Matters of Race and Class

Since the tragic death of George Floyd on May 25, 2020, we have seen nationwide protests, riots, and calls for change centered on racial issues. There are rallies and discussions in my town of Cambridge, Vermont.

In that context, consider this quote:

An obsession with disparities of race has colonized the thinking of left and liberal types. There’s this insistence that race and racism are fundamental determinants of all Black people’s existence.
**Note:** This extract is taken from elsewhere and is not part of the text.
[-4.63, 4.36, 9.11], [-4.63, 7.46, 9.11], [-3.18, 1.97, 9.38], [-0.36, 5.91, 9.89], [-2.81, 7.87, 10.06], [-2.81, 3.96, 10.06], [-5.33, 1.97, 10.17], [-2.52, 5.92, 10.76], [-1.1, 3.38, 11.09], [-1.1, 0.57, 11.1], [-3.96, 3.41, 11.73], [-3.96, 0.53, 11.73], [-5.39, 5.92, 12.05], [-2.49, 1.97, 12.65], [-5.71, 0.0, 12.75], [-5.71, 3.94, 12.75], [-3.22, 5.92, 12.86], [-0.33, 1.97, 13.46], [-1.76, 4.48, 13.78], [-1.76, 7.36, 13.78], [-4.61, 4.48, 14.44], [-4.61, 7.36, 14.44], [-3.18, 1.97, 14.76], [-0.36, 5.92, 15.36], [-2.86, 0.0, 15.46], [-2.86, 3.94, 15.46], [-5.35, 1.97, 15.56], [-2.53, 5.92, 16.16], [-1.1, 3.41, 16.49], [-1.1, 0.53, 16.49], [-3.96, 3.41, 17.14], [-3.96, 0.53, 17.14], [-5.39, 5.92, 17.47], [-2.49, 1.97, 18.07], [-5.71, 0.0, 18.17], [-5.71, 3.94, 18.17], [-3.22, 5.92, 18.27], [-0.33, 1.97, 18.87], [-1.76, 4.48, 19.2], [-1.76, 7.36, 19.2], [-4.58, 4.47, 19.81], [-4.57, 7.28, 19.79], [-3.17, 1.95, 20.21], [-0.35, 5.97, 20.79], [-2.92, 7.84, 20.87], [-2.87, 3.94, 20.81], [-5.34, 2.05, 20.99], [-2.51, 5.87, 21.54], [-1.12, 3.3, 21.85], [-1.14, 0.39, 21.96], [-3.94, 3.52, 22.6], [-4.05, 0.64, 22.51], [-5.36, 5.99, 22.93], [-2.43, 1.95, 23.31], [-5.89, 0.07, 23.38], [-5.98, 4.07, 23.47], [-3.17, 5.59, 23.6], [-0.24, 1.85, 24.13], [-1.87, 3.99, 24.5], [-2.19, 7.44, 24.54], [-9.34, 3.76, 6.56], [-9.34, 0.18, 6.57], [-11.1, 5.92, 6.83], [-8.35, 1.97, 7.3], [-11.21, 7.85, 7.35], [-11.21, 3.98, 7.35], [-8.82, 5.92, 7.34], [-6.08, 1.97, 7.6], [-7.37, 4.49, 8.42], [-7.36, 7.34, 8.42], [-10.35, 4.36, 9.11], [-10.34, 7.46, 9.11], [-8.9, 1.97, 9.38], [-6.07, 5.91, 9.89], [-8.53, 7.87, 10.06], [-8.53, 3.96, 10.06], [-11.05, 1.97, 10.17], [-8.23, 5.92, 10.76], [-6.82, 3.38, 11.09], [-6.82, 0.57, 11.1], [-9.67, 3.41, 11.73], [-9.67, 0.53, 11.73], [-11.1, 5.92, 12.05], [-8.21, 1.97, 12.65], [0.0, 0.0, 12.75], [0.0, 3.94, 12.75], [-8.94, 5.92, 12.86], [-6.04, 1.97, 13.46], [-7.47, 4.48, 13.78], [-7.47, 7.36, 13.78], [-10.33, 4.48, 14.44], [-10.33, 7.36, 14.44], [-8.9, 1.97, 14.76], [-6.08, 5.92, 15.36], [-8.57, 0.0, 15.46], [-8.57, 3.94, 15.46], [-11.07, 1.97, 15.56], [-8.25, 5.92, 16.16], [-6.82, 3.41, 16.49], [-6.82, 0.53, 16.49], [-9.67, 3.41, 17.14], [-9.67, 0.53, 17.14], [-11.1, 5.92, 17.47], [-8.21, 1.97, 18.07], [0.0, 0.0, 18.17], [0.0, 3.94, 18.17], [-8.94, 5.92, 18.27], [-6.04, 1.97, 18.87], [-7.47, 4.48, 19.2], [-7.47, 7.36, 19.2], [-10.31, 4.56, 19.83], [-10.37, 7.46, 19.91], [-8.9, 1.98, 20.18], [-6.12, 5.9, 20.72], [-8.55, 0.05, 20.9], [-8.61, 3.92, 20.9], [-11.05, 1.78, 21.04], [-8.3, 5.94, 21.53], [-6.68, 3.7, 21.65], [-6.68, 0.37, 21.65], [-9.75, 3.25, 22.54], [-9.64, 0.39, 22.69], [-11.16, 5.82, 23.0], [-8.42, 2.08, 24.04], [-0.27, 7.74, 23.85], [-0.09, 3.83, 23.45], [-8.91, 6.17, 23.58], [-6.14, 2.06, 23.94], [-7.81, 4.35, 24.24], [-7.56, 7.63, 24.51], [-5.91, 5.52, 43.85], [-8.4, 5.01, 43.67], [-4.34, 1.02, 42.9], [-3.09, 3.36, 43.02], [-7.63, 4.17, 41.35], [-5.01, 4.48, 41.47], [-3.78, 4.28, 40.6], [-4.99, 1.98, 40.53], [-5.65, 5.44, 38.98], [-8.24, 5.12, 38.99], [-4.27, 1.08, 38.12], [-6.86, 0.76, 38.12], [-7.5, 4.25, 36.56], [-4.87, 4.59, 36.58], [-7.5, 1.71, 35.68], [-4.87, 2.04, 35.7], [-5.51, 5.54, 34.13], [-8.1, 5.21, 34.13], [-4.13, 1.18, 33.26], [-6.72, 0.85, 33.27], [-7.36, 4.35, 31.7], [-4.73, 4.68, 31.72], [-7.33, 1.83, 30.86], [-4.67, 2.15, 30.88], [-5.33, 5.59, 29.27], [-7.92, 5.28, 29.33], [-3.92, 1.33, 28.41], [-6.48, 0.94, 28.65], [-7.24, 4.94, 26.62], [-4.31, 4.89, 26.82], [-7.67, 2.33, 26.81], [-5.07, 2.58, 26.18], [-2.1, 0.26, 43.85], [-4.59, 7.64, 43.67], [-0.53, 3.65, 42.9], [-10.71, 5.99, 43.02], [-3.82, 6.8, 41.35], [-1.2, 7.11, 41.47], [-11.4, 6.91, 40.6], [-1.18, 4.61, 40.53], [-1.84, 0.19, 38.98], [-4.43, 7.75, 38.99], [-0.46, 3.71, 38.12], [-3.05, 3.38, 38.12], [-3.69, 6.88, 36.56], [-1.06, 7.22, 36.58], [-3.69, 4.34, 35.68], [-1.06, 4.67, 35.7], [-1.7, 0.28, 34.13], [-4.29, 7.84, 34.13], [-0.32, 3.8, 33.26], [-2.91, 3.48, 33.27], [-3.55, 6.98, 31.7], [-0.92, 7.31, 31.72], [-3.52, 4.47, 30.87], [-0.91, 4.78, 30.92], [-1.47, 0.31, 29.15], [-4.09, 0.04, 29.16], [-0.26, 4.0, 28.55], [-2.8, 3.58, 28.48], [-4.08, 7.41, 26.49], [-11.2, 7.57, 26.62], [-4.75, 5.13, 25.4], [-1.36, 5.57, 26.43], [-9.72, 2.89, 43.85], [-0.78, 2.38, 43.67], [-8.15, 6.28, 42.9], [-6.9, 0.73, 43.02], [-0.01, 1.54, 41.35], [-8.82, 1.85, 41.47], [-7.59, 1.65, 40.6], [-8.8, 7.24, 40.53], [-9.46, 2.82, 38.98], [-0.62, 2.49, 38.99], [-8.08, 6.34, 38.12], [-10.67, 6.01, 38.12], [-11.31, 1.62, 36.56], [-8.68, 1.96, 36.58], [-11.31, 6.97, 35.68], [-8.68, 7.3, 35.7], [-9.32, 2.91, 34.13], [-0.48, 2.58, 34.13], [-7.94, 6.43, 33.26], [-10.53, 6.11, 33.27], [-11.17, 1.72, 31.7], [-8.54, 2.05, 31.72], [-11.15, 7.09, 30.84], [-8.56, 7.41, 30.94], [-9.18, 2.93, 28.98], [-0.47, 2.7, 29.26], [-7.68, 6.59, 28.67], [-10.24, 6.01, 28.48], [-0.19, 2.22, 26.6], [-9.04, 2.48, 26.22], [-10.67, 6.71, 25.5], [-8.71, 0.02, 26.69]], "largest_force_eV_per_A": 0.057}, "notes_on_the_results": {"warnings": ["The joined cell has rearranged, moving an atom of O in KO by 1.6 Å, and another search could end elsewhere."]}, "run_times": ["structure search with the learned potential PET-MAD and D3 (236 atoms): 510 s on 16 vCPUs (Intel Xeon).", "r²SCAN+rVV10 potentials and edges of a bulk crystal in our DFT code, 2 runs (8 to 20 atoms): 4 to 13 s each on 16 vCPUs (AMD EPYC).", "HSE06 band edges of a bulk crystal in our DFT code (20 atoms): 14 s on 60 vCPUs (AMD EPYC).", "HSE06 band edges of a bulk crystal in our DFT code (8 atoms): 7 s on 16 vCPUs (AMD EPYC).", "r²SCAN+rVV10 relaxation of a slab in our DFT code, 3 runs (96 to 236 atoms): 75 to 1,030 s each on 16 vCPUs (AMD EPYC).", "r²SCAN+rVV10 single point of a slab in our DFT code, 3 runs (96 to 236 atoms): 62 to 386 s each on 16 vCPUs (AMD EPYC, Intel Xeon)."]}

That’s not a quote from a white supremacist or even someone from the right. It’s a quote from Adolph Reed in the New York Times on August 14, 2020: A Black Marxist Scholar Wanted to Talk About Race. It Ignited a Fury. Dr. Reed, a professor emeritus of political science at the University of Pennsylvania, is the “Black Marxist Scholar.” The talk that he was scheduled to give was canceled. By leftists.

What is going on?

My take is that there are two camps on the left. The race camp blames most problems in contemporary society on racism. The class camp blames class oppression. The word “fury” in the NYT headline suggests the depth of disagreement between these two camps.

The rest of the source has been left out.